On 2020-04-06 09:56, Drew Parsons wrote:
On 2020-04-06 01:48, Gilles Filippini wrote:
Drew Parsons a écrit le 05/04/2020 à 18:57 :
Another option is to create an environment variable to force h5py to
load the mpi version even when run in a serial environment without
mpirun. Easy enough to set up, though I'm interested to see if
"mpirun
-n 1 dh_auto_build" or a variation of that is viable.
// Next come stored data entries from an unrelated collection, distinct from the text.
With r²SCAN+U shifted to the HSE06 gap, we obtain for ZnMnF₄ [C2/c] a photon energy at which the direct absorption coefficient reaches 1 μm⁻¹ of 5.89 eV, a theoretical absorption onset relative to the band gap of 1.30 eV, a photon energy at which the direct absorption coefficient reaches 10 μm⁻¹ of 7.51 eV, an optical absorption coefficient for vertical transitions at a wavelength of 589 nm of 0.00 per μm and a theoretical maximum power conversion efficiency of a 0.5 μm thick solar cell from direct absorption of 0.0 %.
Calculations on CsCr₃O₈ [Pnma] with r²SCAN+U shifted to the HSE06 gap yield a photon energy at which the direct absorption coefficient reaches 1 μm⁻¹ of 3.11 eV, a theoretical absorption onset relative to the band gap of 0.00 eV, a photon energy at which the direct absorption coefficient reaches 10 μm⁻¹ of 3.40 eV, an optical absorption coefficient for vertical transitions at a wavelength of 589 nm of 0.00 per μm and a theoretical maximum power conversion efficiency of a 0.5 μm thick solar cell from direct absorption of 3.4 %.
With r²SCAN+U shifted to the HSE06 gap, we obtain for cobalt hexafluorozirconate (CoZrF₆) [R3̄m] a photon energy at which the direct absorption coefficient reaches 1 μm⁻¹ of 5.17 eV, a theoretical absorption onset relative to the band gap of 0.13 eV, a photon energy at which the direct absorption coefficient reaches 10 μm⁻¹ of 6.19 eV, an optical absorption coefficient for vertical transitions at a wavelength of 589 nm of 0.00 per μm and a theoretical maximum power conversion efficiency of a 0.5 μm thick solar cell from direct absorption of 0.0 %.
Simulation summary

* Sc6Ga2BAl3N12 (P31m): PBEsol E_f -1.32 eV atom⁻¹
* Zr₂CoNiSi₄ (No. 6): LDA (remark: doubtful: it includes the strain energy of another functional's geometry) E_f -0.62 eV atom⁻¹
{"formula": "Li2SrSnTe2Se2", "sg": "Fmm2", "xc": "LDA", "alloy formation enthalpy from the I-42m parent compounds Li2SrSnSe4 and Li2SrSnTe4 [meV per atom]": 11.29}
Crystal & Symmetry & System & Functional & Remark & Result & lab value \\
\hline
hcp lanthanum & P6_3/mmc & (0001)-plane biaxial strain: +0.8% & PBEsol+SOC & - & DOS near EF (about ±0.2 eV) 1.994 states/eV per atom & - \\
TaHfSe4 & P-6m2 & on the lattice of TaMoSe4 & PBE+D3(BJ) & - & DOS near EF (about ±0.2 eV) 0.523 states/eV per atom & - \\
NbN & Fm-3m & - & PBE & - & DOS near EF (about ±0.2 eV) 0.480 states/eV per atom; mean Fermi velocity ⟨vF⟩ 8.401 10⁵ m/s & - \\
orthorhombic Bi2RuTiO6 & Pmm2 & - & r2SCAN & - & DOS near EF (about ±0.2 eV) 0.284 states/eV per atom & - \\
hexagonal Ti3Co3GeSi2 & P-6 & uniaxially strained by -1.2% along [1-100] & LDA & - & DOS near EF (about ±0.2 eV) 0.731 states/eV per atom; E_strain 1.376 meV per atom; uniaxial tensile stress (negative in compression) -3.140 GPa & - \\
rock-salt zirconium carbide & - & - & PBEsol & - & DOS near EF (about ±0.2 eV) 0.154 states/eV per atom; mean Fermi velocity ⟨vF⟩ 5.642 10⁵ m/s & - \\
hexagonal antimony & P6_3/mmc & - & r2SCAN & doubtful & DOS near EF (about ±0.2 eV) 0.439 states/eV per atom; total-energy difference E − E_Pm-3m 117.1 meV per atom & - \\
orthorhombic NbTi2Al6 & C222 & - & SCAN & - & DOS near EF (about ±0.2 eV) 0.993 states/eV per atom & - \\
tetragonal Zr2Ni & I4/mcm & at 2 GPa & PBEsol & - & DOS near EF (about ±0.2 eV) 1.007 states/eV per atom; melting point 1330 K & Zr2Ni (I4/mcm) at ambient pressure: melting point 1383 K (solidus and liquidus determinations) \\
NaLaFeTaO6 & F-43m & - & PBEsol & - & DOS near EF (about ±0.2 eV) 0.378 states/eV per atom; spin polarization around the Fermi energy -100 %; largest local spin magnetic moment μ_spin 0.904 μ_B & - \\
trigonal VMo3N4 & P-3m1 & - & LDA & - & DOS near EF (about ±0.2 eV) 0.433 states/eV per atom & - \\
cubic BaSrNiSbO6 & F-43m & - & r2SCAN & doubtful & DOS near EF (about ±0.2 eV) 0.153 states/eV per atom & - \\
orthorhombic TiW & Cmmm & - & PBE & - & DOS near EF (about ±0.2 eV) 1.402 states/eV per atom; mean Fermi velocity ⟨vF⟩ 3.972 10⁵ m/s & - \\
C15 Laves phase BaPd2 & Fd-3m & +2.4% equibiaxial strain in (001), other strain components zero & PBEsol & doubtful & DOS near EF (about ±0.2 eV) 0.247 states/eV per atom & - \\
NbSSe & - & sheet, +1.5% biaxial strain in its plane & PBE & - & DOS near EF (about ±0.2 eV) 0.976 states/eV per atom; E_strain 5.786 meV per atom; mean in-plane stress (σxx + σyy)/2 (negative in compression) 1.848 N/m & - \\
trigonal VSnS3Se & P3m1 & - & PBE+D3(BJ) & doubtful: the average over energy may be far from the value at the Fermi level itself, and can even change the other way & DOS near EF (about ±0.2 eV) 0.259 states/eV per atom & - \\
NbMoS3Se & P3m1 & at 2 GPa & PBE+D3(BJ) & - & DOS near EF (about ±0.2 eV) 0.464 states/eV per atom & - \\
rhombohedral HfNb4C2N3 & R3m & (0001)-plane biaxial strain: +1.6% & r²SCAN+rVV10 & - & DOS near EF (about ±0.2 eV) 0.360 states/eV per atom & - \\
tetragonal WTi2 & I4/mmm & (001)-plane biaxial strain: -1.5% & optB88-vdW & - & DOS near EF (about ±0.2 eV) 1.636 states/eV per atom; mean Fermi velocity ⟨vF⟩ 2.873 10⁵ m/s & - \\
hexagonal TiHI & P6_3/mmc & - & PBE & - & DOS near EF (about ±0.2 eV) 0.989 states/eV per atom; spin polarization around the Fermi energy 99.64 %; largest local spin magnetic moment μ_spin 1.308 μ_B & - \\
cubic triiron silicide & Pm-3m & cell parameters taken from Fe3Ge & PBE & - & DOS near EF (about ±0.2 eV) 0.756 states/eV per atom; mean Fermi velocity ⟨vF⟩ 2.507 10⁵ m/s; spin polarization around the Fermi energy -58.44 %; largest local spin magnetic moment μ_spin 2.177 μ_B & unstrained Fe3Si (Fm-3m): ordered moment 2.4 μB (for Fe) \\
cubic tantalum & Fm-3m & - & LDA & - & DOS near EF (about ±0.2 eV) 1.196 states/eV per atom; mean Fermi velocity ⟨vF⟩ 5.856 10⁵ m/s & - \\
rhombohedral iron(III) sulfide & R-3c & - & PBE & doubtful & DOS near EF (about ±0.2 eV) 0.349 states/eV per atom & - \\
Cr3Se4 & - & sheet & LDA & - & DOS near EF (about ±0.2 eV) 0.476 states/eV per atom; spin polarization around the Fermi energy 86.00 %; largest local spin magnetic moment μ_spin 3.837 μ_B & - \\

* Ca2Ag4Al5 (Fmmm): SG4 density of states within about 0.4 eV of the Fermi energy 0.322 states/eV per atom
* WAl4 (Cm): OFR2 density of states within about 0.4 eV of the Fermi energy 0.326 states/eV per atom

Formula	Space group	Case	Method	Remark	Result	lab value
LaEr2In	P4/mmm	-	LDA (VWN)	-	net moment 1.20 μB per atom	-
Bi2SeO6	Ccce	-	PBEsol	-	lowest optical phonon at the zone centre (negative if imaginary) 56.05 cm⁻¹; mean electronic relative permittivity 5.681; long-wavelength refractive index (mean over directions) 2.383	-
MgSnP2	I-42d	-	r²SCAN	-	volume 24.9 Å³ per atom	-
rutile-type IrO2	-	biaxial ε∥ = -1.2%, (110) plane	r²SCAN	-	strain normal to the (110) plane 0.669 %	-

Maybe
%:
mpirun -n 1 dh $@ --with python3 --buildsystem=pybuild
This, way the test cases run against python3.7 is OK, but it fails
against python3.8 with:
I: pybuild base:217: cd
/build/bitshuffle-z2ZvpN/bitshuffle-0.3.5/.pybuild/cpython3_3.8_bitshuffle/build;
python3.8 -m unittest discover -v
[pinibrem15:43725] OPAL ERROR: Unreachable in file ext3x_client.c at
line 112
*** An error occurred in MPI_Init_thread
*** on a NULL communicator
*** MPI_ERRORS_ARE_FATAL (processes in this communicator will now
abort,
*** and potentially your MPI job)
[pinibrem15:43725] Local abort before MPI_INIT completed completed
successfully, but am not able to aggregate error messages, and not
able
to guarantee that all other processes were killed!
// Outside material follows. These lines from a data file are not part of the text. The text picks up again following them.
DFT results

| compound | space group | system | expt. | functional | remark | result |
|---|---|---|---|---|---|---|
| Ta2WMoP4 | P-6m2 | (11-20) surface, 8.1 Å film | - | HSE06 | - | mean density of states in a window of roughly ±0.2 eV centred on EF 0.601 states/eV per atom |
| (100)-oriented AlPt5 surface | #12 | 22.9 Å film | - | MEAM (force field) | - | E_surf 2.32 J/m^2 |
| Na5O6Pu | #12 | neutral antisite plutonium on the sodium sublattice (site 2 of 3), 36-atom cell | - | PBEsol | - | average outward displacement of the defect's nearest neighbors -0.275 angstrom; maximum atomic displacement in the host lattice 0.354 angstrom |
| Al3Cu2 | #164 | beryllium replacing copper, 1 in 12 | - | PBEsol | - | substitutional energy 1.13 eV |
| Zr6SiSb2 | P31m | Ta substituting for Zr (12-fold site), 1 in 18 | - | WC | - | mean density of states in a window of roughly ±0.4 eV centred on EF 0.726 states/eV per atom |
| HgSe2Te | #12 | neutral antisite tellurium on the mercury sublattice, 36-atom cell, from the pure elements | - | rVV10 | doubtful | energy of formation 0.84 eV |
| ordered Ga0.75Al0.25P0.5As0.5 | #42 | sulfur replacing phosphorus, 1 in 8 | - | PBEsol | - | calculated largest Eg near the Fermi energy 0.993 eV; calculated E_gap (HOMO-LUMO) 0.000 eV |
| (0001)-oriented Ir3V surface | #194 | 6.5 Å film | - | r2SCAN+SOC | - | vacuum work function 5.41 eV |
| CdCo3N | #221 | oxygen replacing nitrogen, 25% O | - | LDA | - | mean density of states in a window of roughly ±0.4 eV centred on EF 1.162 states/eV per atom; spin polarization near the Fermi level -43.64 %; total spin magnetic moment of the cell 11.84 Bohr magnetons; maximum site-projected spin moment 1.031 Bohr magnetons |
| Si2Y3 | #127 | - | - | HSEsol | - | mean density of states in a window of roughly ±0.4 eV centred on EF 0.615 states/eV per atom |
| Cs4HgP2 | R-3m | - | - | HSE06 | - | unit cell dimension a 6.248 angstrom; lattice constant c 28.38 angstrom; volumetric mass density 4.123 g/cm³; average nearest-neighbour interatomic distance 3.089 angstrom; shortest interatomic contact 2.397 angstrom |
| Ag2Al7La3 | #166 | - | - | r2SCAN | - | mean density of states in a window of roughly ±0.4 eV centred on EF 0.388 states/eV per atom |
| trirutile O6V2W | - | - | ordered moment 0.9 μB (for V, neutron powder diffraction) | HSEsol | - | total spin magnetic moment of the cell 8 Bohr magnetons; maximum site-projected spin moment 1.620 Bohr magnetons |
| C4CuN4Ni | - | neutral antisite carbon on the nitrogen sublattice in a sheet, 20-atom cell, from the pure elements | - | PBEsol | - | energy of formation 3.79 eV |
| ordered SnS1.25Te0.75 | #156 | chlorine replacing sulfur (site 4 of 5), 1 in 15 | - | HSEsol | - | mean density of states in a window of roughly ±0.4 eV centred on EF 0.276 states/eV per atom |
| YSc3In2N6 | P2/m | neutral Sc vacancy (site 1 of 2), 24-atom cell | - | DD-r2SCANH | - | calculated largest Eg near the Fermi energy 1.325 eV; calculated E_gap (HOMO-LUMO) 0.000 eV; total spin magnetic moment of the cell 2.999 Bohr magnetons; maximum site-projected spin moment 0.381 Bohr magnetons |
| Hf3Y4 | #139 | - | - | HSE06 | - | calculated band gap 0.00 eV |
| ordered TiSi0.75Ge0.25 | #10 | - | - | optB88-vdW | - | mean density of states in a window of roughly ±0.4 eV centred on EF 0.587 states/eV per atom |
| L1₂-ordered AgPt3 | - | vanadium replacing silver, 1 in 8 | - | r2SCAN | doubtful | substitutional energy -2.30 eV |
| Se2TeY4 | #166 | phosphorus replacing selenium, 12.5% P | - | LDA | - | mean density of states in a window of roughly ±0.4 eV centred on EF 0.652 states/eV per atom |
| Cd3HgS3Se | R3m | Bi substituting for Hg, 1 in 4 | - | r2SCAN | - | unit cell dimension a 4.239 angstrom; lattice constant c 41.83 angstrom; mean distance between the dopant and its 4 nearest neighbours 2.754 angstrom; ΔV/V (per-atom volumes) 2.500 % |
| Ru2Pt3 | R-3m | (10-11) surface, 9.4 Å film | - | v2-sregTM | - | vacuum work function 5.11 eV |
| Cd5HgO6 | #12 | zinc replacing cadmium (site 2 of 3), 1 in 15 | - | PBEsol | doubtful: the average over energy may be far from the value at the Fermi level itself, and can even change the other way | mean density of states in a window of roughly ±0.4 eV centred on EF 0.284 states/eV per atom |
| MgPt2 | #141 | neutral antisite platinum on the magnesium sublattice, 24-atom cell, Mg-rich | - | r2SCAN | - | energy of formation 2.67 eV |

E: pybuild pybuild:352: test: plugin distutils failed with: exit
code=1:
cd
/build/bitshuffle-z2ZvpN/bitshuffle-0.3.5/.pybuild/cpython3_3.8_bitshuffle/build;
python3.8 -m unittest discover -v
dh_auto_test: error: pybuild --test -i python{version} -p "3.7 3.8"
returned exit code 13
But the HDF5 error is no more present with python3.7. So it seems a
good
point.
Strange again. I would have expected the same behaviour in python3.8
and python3.7, whether successful or unsuccessful.
Putting dh into mpirun seems to be interfering with process spawning.
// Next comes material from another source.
First-principles data

When the bcc niobium (552)/(112) grain boundary (Σ3, asymmetric tilt about [1-10]) is calculated with LAK + Landauer transport (remark: the same calculation in r2SCAN missed its lab check), the resistance–area product (RA) is 0.538 fΩ m², the average electron reflection coefficient, incident from the (552) grain is 49.5 %, the average electron reflection coefficient, incident from the (112) grain is 50.1 % and the area-normalised Landauer conductance, G/A is 0.9271 ×10¹⁵ S/m². When a Cl atom (in ClH2HfO2; bonded to Hf; accepting an H bond from O) of the adsorbed product of the step O-HfCl2(OH)* + H2O → O-HfCl(OH)2* + HCl (earlier: HfCl4 binds at O-H and loses Cl as HCl, then H2O replaces the grafted group's Cl with OH, releasing HCl) on (101) surface of α-cristobalite SiO2 with a single-silanol density of 4.9 nm⁻² (at a coverage of 0.61/nm²) is calculated with HSE06 ΔSCF on r2SCAN+rVV10 geometries (remark: not checked against measurements; the product may have lower forms), the EB(Cl 2p3/2) − EB(Cl 2p3/2, Cl bonded to Hf in HfCl4 gas) is -1.20 eV. When the Cd–Cd pair (neutral atoms, isolated) (lowest state identified, spin-unrestricted SCF) is calculated with scalar-relativistic Hartree-Fock (remark: unlike r2SCAN's), the number of excess majority-spin electrons at a distance of 0.4 Å is 4, the number of excess majority-spin electrons at a distance of 0.45 Å is 2, the number of excess majority-spin electrons at a distance of 0.6 Å is 2, the number of excess majority-spin electrons at a distance of 1.6 Å is 2 and the number of excess majority-spin electrons at a distance of 1.8 Å is 2. When gaseous Ti(OtBu)3 (name: tris(tert-butoxo)titanium) is calculated with binary-encounter-Bethe (BEB) theory on Hartree-Fock orbitals with an ωB97M-V threshold (remark: not checked against measurements; Hartree-Fock's electronic state may differ from DFT's), the total EI cross section (50 eV) is 35.3 Å², the total EI cross section (70 eV) is 38.3 Å², the total EI cross section (100 eV) is 38.0 Å², the total EI cross section (200 eV) is 30.9 Å², the total EI cross section (500 eV) is 18.5 Å² and the total EI cross section (1000 eV) is 11.3 Å². When a Zn atom (bonded to 3 O; to 4 O without the defect; 1.88 Å from the defect) at an O vacancy (charge 0; the missing O was bonded to 1 In and 3 Zn; nearest metals In at 1.5 Å, Zn at 1.8 Å, Zn at 1.9 Å, Zn at 2.6 Å and Zn at 3.0 Å) in amorphous mixed oxide of indium, gallium and zinc in the atomic proportions 5:1:6 is calculated with DFT (r2SCAN) (remark: not checked against measurements; a learned potential made the glass; with the core hole its sign may differ), the initial-state Zn 1s core-level shift (CLS) from the mean Zn binding energy in the defect-free film is 0.85 eV and the change in the atom's initial-state Zn 1s binding energy on introducing the defect is 0.84 eV. We ran DFT (r2SCAN) on HfVSi (space group P4/nmm, no. 129) (DFT-r2SCAN optimised crystal structure) and found that its ρ₀λ product along a (constant mean free path approximation) is 13.4 ×10⁻¹⁶ Ω m², its (ρ₀λ)_c, constant mean free path is 31.0 ×10⁻¹⁶ Ω m² and its ρ0λ from the directionally averaged conductivity in the constant-mean-free-path approximation is 16.5 ×10⁻¹⁶ Ω m². When gaseous GeOI2 (name: diiodooxogermanium) is calculated with ωB97X-D3(BJ), the zero-point vibrational energy is 0.123 eV. We ran RPBE-D3//r2SCAN+rVV10 on AlCl3/Si(111):OH, with each top-layer Si bonded to a single OH (non-dissociative adsorption, θ = 0.87 nm⁻²) (remark: not checked against measurements; an idealized termination; counts from the monomer, though the vapour can be largely dimers) and found that its adsorption energy (negative if bound) is -1.55 eV. When HfSn2 (space group P6222, no. 180) (DFT-r2SCAN optimised crystal structure) is calculated with r2SCAN + SOC + Boltzmann transport with a constant relaxation time (remark: the same calculation in r2SCAN missed its lab check on Hall coefficients for a constant mean free path; the mean Hall coefficient's sign depends on the scattering that is assumed), the ordinary Hall coefficient R0 at 295 K in a weak field parallel to a (negative for electron-like carriers) is -1.77 ×10⁻¹⁰ m³/C, the normal Hall coefficient at 295 K in a weak magnetic field parallel to c (negative for n-type conduction) is -1.04 ×10⁻¹⁰ m³/C and the directionally averaged low-field Hall coefficient R0 at T = 295 K is -1.53 ×10⁻¹⁰ m³/C. We ran hybrid DFT (HSE06) on missing O atom near the interface of a SiO2 film on Si(001) (site in the amorphous SiO2 film, 0.6 Å off interface 2, CN = 2 (Si)) (remark: one site in one model) and found that its net spin magnetic moment in charge state +2 is 0.00 μB and its nearest Si–Si spacing across the vacancy for q = +2 is 4.70 Å. We ran harmonic transition-state theory on r2SCAN+rVV10//rev-vdW-DF2 on the reaction Ru(Cp)* + H* → Ru* + CpH* on Al-terminated RuAl(100) (remark: the same calculation in rev-vdW-DF2 missed its lab check on barriers; the path may rise further; only an estimate, as no saddle converged) and found that its log10 of the forward rate coefficient in s⁻¹ per surface site at 200 °C, for unit coverages of the reactants is -10.2, its log10 of the forward rate coefficient in s⁻¹ per surface site at 300 °C, for unit coverages of the reactants is -5.9, its log10 of the forward rate coefficient in s⁻¹ per surface site at 400 °C, for unit coverages of the reactants is -2.8 and its log10 kb (s⁻¹ per site, unit coverages) at 300 °C is 10.5. When Hf_Ga at the 180° domain wall parallel to (21-30) in hexagonal wurtzite GaN (stepped IDB* (a kink each 2½ cells), propagating through movement of those kinks, net defect charge +1, one defect in each 87 Å² of wall) is calculated with r2SCAN on r2SCAN+rVV10 geometries (remark: not checked against measurements), the pristine-wall migration barrier for the same area of wall is 1.135 eV. We ran HSE06 at r2SCAN's lattice on the C(B)-C(B) associate in cubic boron nitride (charge +1, Cs symmetry, atom: the defect's C with the longer distance to its nearest N, with 3 N as neighbours) and found that its largest wavenumber from the one-atom partial Hessian (rest of the lattice frozen) is 1038 1/cm. When the cleavage of the B–O bond of [B(OH)3-OSiH3]⁻ (a cluster model for borosilicate glass) by OH⁻ in water (explicit solvation by 3 extra waters, 1 molar etchant, dissociative channel) is calculated with ωB97M-V/SMD//B3LYP-D4 (remark: this method missed its lab check; continuum solvation is poor at so high a charge), the ΔEel(separated reactants → reactant complex) is -39.6 kJ mol⁻¹, the electronic energy of the first transition state relative to the separated reactants (B-O breaks) is -6.4 kJ/mol, the electronic energy of the intermediate relative to the separated reactants (with the bond broken and nothing in its place) is -37.2 kJ/mol, the ΔEel(TS2, B–O formation) vs. separated reactants is -3.5 kJ mol⁻¹ and the relative electronic energy of the product complex (separated reactants set to zero) is -63.4 kJ mol⁻¹. When CH3CHCHC/C49-TiSi2(021) (Si-terminated, a < c < b) is calculated with RPBE//rev-vdW-DF2 (remark: the same calculation in rev-vdW-DF2 missed its lab check), the formation energy referenced to gas-phase CH4 and H2 is 4.77 eV. We ran harmonic transition-state theory on r2SCAN+rVV10//rev-vdW-DF2 on the loss of one H atom from adsorbed HCN to the Ru(10-11) surface, leaving CN* and H* (remark: the same calculation in rev-vdW-DF2 missed its lab check on barriers) and found that its decadic logarithm of the forward rate coefficient in s⁻¹ at 200 °C is 9.7, its decadic logarithm of the forward rate coefficient in s⁻¹ at 300 °C is 10.3, its decadic logarithm of the forward rate coefficient in s⁻¹ at 400 °C is 10.8, its log10 kb (s⁻¹ per site, unit coverages) at 300 °C is 5.0 and its log10 of the reactive sticking probability at 300 °C is 0.0. When an O atom (bonded to 1 In and 2 Ga at 1.83 to 2.23 Å) in amorphous indium-gallium oxide (1:1 In:Ga) (quenched sample no. 2, free of defects) is calculated with HSE06 on r2SCAN geometries (remark: such values missed their lab check; a learned potential made the glass), the C_Q (e²qQ/h) of ¹⁷O is 6.74 MHz. When Cl on O's site in amorphous In-Ga-Zn oxide (In:Ga:Zn = 1:3:6) (at an O site originally bonded to Ga at 1.85 Å, Zn at 1.96 Å, Zn at 2.05 Å, In at 2.63 Å) is calculated with HISS (remark: a learned potential made the glass; not checked against measurements; one site in one model), the reaction energy for filling the oxygen vacancy with ½Cl2 (charge state 0 → +1, Fermi level at the CBM, negative if favorable) is -1.84 eV and the reaction energy for filling the oxygen vacancy with ½Cl2 (charge state +2 → +1, Fermi level at the CBM, negative if favorable) is -2.36 eV. When the reaction butanal → butanal* (bound by its C and its O) on hydroxylated m-ZrO2(-111) with 4.5 bridging OH/nm² (supercell area of 1.33 nm²) is calculated with ωB97M-V//r2SCAN+rVV10 (remark: r2SCAN+rVV10 missed its lab check on barriers), the ΔETS (vs. separated reactants) is -1.06 eV. We ran ωB97M-V//ωB97X-D3(BJ) on the gas-phase abstraction YCl3 + H → YCl2 + HCl (remark: this method missed its lab check on activation energies; the saddle lies below the separated products) and found that its enthalpic barrier at 298 K from infinitely separated reactants along the doublet reaction path is 59.2 kJ mol⁻¹. We ran ωB97M-V/SMD//B3LYP-D4 on the reaction of HF with Sn(OH)3–OSn(OH)3 (model compound for SnO2) that cleaves the Sn–O linkage in aqueous solution (no further explicit waters, etchant at 1 mol/L, a path on which the metal first binds the new group) (remark: this method missed its lab check; the metal has fewer neighbors than in many solids, so may react far more easily than its film; the metal may hold too few waters; ωB97M-V's barriers on metals are below measured ones; forms with a further bridge, which can be much lower, were left out) and found that its contribution of the gas-phase electronic energy to Δ‡G at T = 25 °C is 52.0 kJ mol⁻¹, its implicit solvation contribution to the free energy barrier at 25 °C is 26.4 kJ mol⁻¹, its zero-point energy contribution to the Gibbs free energy of activation at 25 °C is -12.2 kJ mol⁻¹, its thermal enthalpy part of the Gibbs energy barrier at 25 °C is -1.1 kJ mol⁻¹ and its −TΔS contribution to ΔG‡ at 25 °C is 1.4 kJ mol⁻¹. We ran r2SCAN+rVV10 on CH4 adsorbed on Mo(110)-(2×1)-O with 0.5 ML O in threefold hollows (non-dissociative adsorption, θ = 0.89 nm⁻²) (remark: not checked against measurements) and found that its adsorption energy (negative if bound) is -0.21 eV. We ran scalar-relativistic LDA on an isolated system of one neutral silver atom and one neutral iodine atom (lowest electronic state found, head-on collision, vs. center-of-mass energy) (remark: not checked against measurements) and found that its distance of closest approach at 1000 eV is 0.724 Å and its distance of closest approach at 3000 eV is 0.523 Å. When the etch reaction MgCl2(s) + CH4(g) → MgCl(CH3)(g) + HCl(g) of MgCl2(s) (space group R-3m) is calculated with RPBE//r2SCAN+rVV10 (remark: only r2SCAN+rVV10 has a lab check's verdict), the overall reaction energy per atom removed is 3.62 eV. We ran HSE06 on r2SCAN geometries on a Ga atom (bonded to 4 O; 2.96 Å from the defect) at an O vacancy (charge 0; the missing O was bonded to 1 In and 2 Ga; nearest metals Ga at 1.9 Å, In at 2.2 Å, Ga at 3.0 Å, In at 3.0 Å and Zn at 3.5 Å) in amorphous InGaZnO4 (remark: such values missed their lab check; a learned potential made the glass; includes a lasting rearrangement of the glass) and found that its quadrupole interaction constant C_Q of the ⁷¹Ga nucleus is -27.5 MHz. When an O atom (bonded to 2 Ga and 1 Zn; 3.77 Å from the defect) at interstitial H (charge -1; as H on metal; nearest metals Zn at 1.7 Å, Zn at 1.8 Å, Ga at 2.5 Å, Zn at 3.1 Å and Ga at 3.3 Å) in amorphous gallium-zinc oxide (1:1 Ga:Zn) is calculated with LAK on r2SCAN geometries (remark: such values missed their lab check; a learned potential made the glass; usually not the lowest form at this charge), the C_Q (e²qQ/h) of ¹⁷O is 5.33 MHz. When the gas-phase oxidative addition Ru(C2H5)Cp(CO) + Si2H6 → Ru(C2H5)(SiH3)2Cp(CO) is calculated with PBE0-D3(BJ)//ωB97X-D3(BJ) (remark: the same calculation in ωB97M-V missed its lab check on transition metals' reaction enthalpies; the bond is only partly broken in the product), the enthalpy change from reactants to products at 298 K is -116.9 kJ mol⁻¹. When the elementary step *CHOH → *COH + *H over Sc/Si-terminated ScSi(010) (lattice parameters ordered c < a < b) is calculated with optB88-vdW//rev-vdW-DF2 (remark: the same calculation in rev-vdW-DF2 missed its lab check), the energy barrier for the surface reaction from the adsorbed initial state is 0.96 eV. When Pca21-phase Hf0.5Zr0.5O2 with germanium on 3.12% of its cation sites and charge-uncompensated vacancies on 1.56% of its O sites (stress-free boundary conditions, one quasirandom Zr16Hf15GeO63 simulation cell, whole-cell polarization switching that swaps polar and spacer layers) is calculated with r2SCAN+rVV10, the mean anion–cation relative displacement is 0.535 Å and the average effective charge carried by an anion during switching is -1.95 e. We ran LAK + Boltzmann transport with a constant mean free path on sylvanite AgAuTe4 (r²SCAN meta-GGA geometry, axes labelled c, a, b from longest to shortest) (remark: not checked against measurements; without dispersion, so weakly bound layers or chains may lie too far apart; its Fermi surface is small, so slight doping could change this greatly; it has a gap, or nearly one, in some functional, so may be no metal) and found that its Δρ⊥/ρ0 (orbital, averaged over three axes, Bλ = 100 T·nm) is 9.3 %, its Δρ⊥/ρ0 (orbital, averaged over three axes, Bλ = 1000 T·nm) is 500 %, its orbital magnetoresistance with field parallel to current (average of three axes, B times mean free path = 100 T nm) is 1.3 % and its orbital magnetoresistance with field parallel to current (average of three axes, B times mean free path = 1000 T nm) is 9.7 %. When the formation of MoO2Br and CH3Br from MoO2Br2 and CH3 via gas-phase abstraction is calculated with ωB97X-D3(BJ), the entropy change from separated reactants to the transition state on the doublet potential energy surface at 298 K and 1 bar is -127.9 J/(mol K) and the ΔZPE‡ (doublet, relative to separated reactants) is 9.7 kJ mol⁻¹. We ran DFT (r2SCAN) on Mo_i in amorphous Ru50Zr50 (seeded in the largest open-volume sites and relaxed, site-averaged) (remark: not checked against measurements; a learned potential made the glass; some hops end in hardly any well; other atoms move most in some hops; some hops don't start from their lowest state) and found that its dissolution energy at the saddle point of the lowest-barrier hop, relative to bulk Mo is 2.04 eV.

Once MPI is initialised (for the python3.7 test) it's not reinitialised
for the python3.8 and so it's in a bad state for the test. Something
like that.
It's only in the tests where h5py is invoked that we get the problems.
This variant works, applying mpirun separately for each test run:
override_dh_auto_test:
set -e; \
for py in `py3versions -s -v`; do \
mpirun -n 1 pybuild --test -i python{version} -p $$py; \
done
(could use mpirun -n $(NPROC) for real mpi testing).
Do we want to use this as a solution? Or would you prefer an environment
variable that h5py can check to allow mpi invocation on a serial
process?
Note that this means bitshuffle as built now is expressly tied in with
hdf5-mpi and h5py-mpi (this seems intentional by debian/rules and
debian/control, though the Build-Depends must be updated to
python3-h5py-mpi). It's a separate question whether it's desirable to
also support a hdf5-serial build of bitshuffle. Likewise we need to
think about what we want to happen when bitshuffle is invoked in a
serial process.
I think part of the confusion here is that bitshuffle (at least in the
tests) is double-handling the HDF5 library, with direct calls on the one
hand, but indirectly through h5py as well, on the other hand.